When the godfather of MTB trials and freeride Hans Rey agreed to share some of his valuable time with us for an interview for us we jumped at the chance. One of our best interviews to date and a genuinely nice bloke to chat with.
Hans Rey was born in Germany in 1966, this Swiss/American national now resides in Laguna Beach, California with his wife Carmen. Hans is a former Trials World Champion and inductee of the Mountain Bike Hall of Fame, he is widely considered to be a pioneer of both the Mountain Bike Freeride movement and the Trials riding scene. As a professional rider and ambassador for the sport he continues to travel the world having so far visited seventy different countries.
During the mid nineties Hans created the Hans Rey Adventure Team, visiting remote and extreme locations around the globe, often riding his bike where a bicycle had never been ridden before.
In addition, Hans would seek out locations that were both historic and held some mystery, always capturing his exploits for the media.
In 2005 Hans started a non-profit charity called Wheels 4 Life, giving bicycles to people most in need of transportation in developing countries.
Currently he is working with IMBA to develop more beginner friendly flow trails, like this Flow Country Trails idea. Rey has been a pro mountain biker for 25 years.
His sponsors are: GT Bicycles, Adidas Outdoor, Livigno Bike Resort, LUK Automotive Systems, Crank Brothers, Kenda Tires, Fox Shox, iXS protection, Clif Bars, Sambazon Acai drinks, SQ Lab saddles, Deuter Rucksack, Shimano, Muc-Off and Adidas Eyewear.
OSMTB: What is the biggest stunt you've ever pulled off?
Hans Rey: Not quite sure? Riding the Cliffs of Moher definitely created the most known/spectacular photos. Jumping on a car on the 405 Freeway in Los Angeles got peoples attention and made me think outside the box.
OSMTB: Have you ever 'bottled' out of doing anything , riding wise,that you wished you had attempted?
Hans Rey: Not sure if I understand this question? The one thing I regret for a long time not doing was riding the Berlin Wall in the days right after it came down.
OSMTB: Do you have a collection of rides yourself and if so what is your favourite?
Hans Rey: Yes, my garage is full of current and old bikes. One nice thing about being sponsored is to have a bike for almost every occasion. Some of my current bikes include: Zaskar 100, Zaskar 100 29r, Force, Fury, Sanction, Trials bike, road bike, dirt jump bike and even a Force with a bionx system.

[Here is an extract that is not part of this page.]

{"compound": "AlCu on an a-HfO2 substrate", "method": "ML-DFT (r2SCAN)", "remark": "a learned potential made the glass", "work of separation with slabs frozen at the interface geometry [J m-2]": 1.90}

OSMTB: Where do you see yourself ten years from now?
Hans Rey: That's a tough question. I've been talking about retirement since I've been 16 years old, now I'm 46 - my career is going strong and I'm still having a lot of fun. My objectives have changed over the years, I would assume I will be still riding a bike and be involved on one or numerous levels with our sport and industry. In what form and to what extent I'm not sure.
OSMTB: If you hadn't been riding for a living, what would you be doing?
Hans Rey: I would probably be in marketing, although my first choice would be a farmer.
OSMTB: Of all the competitions you have competed in which was the most memorable and why?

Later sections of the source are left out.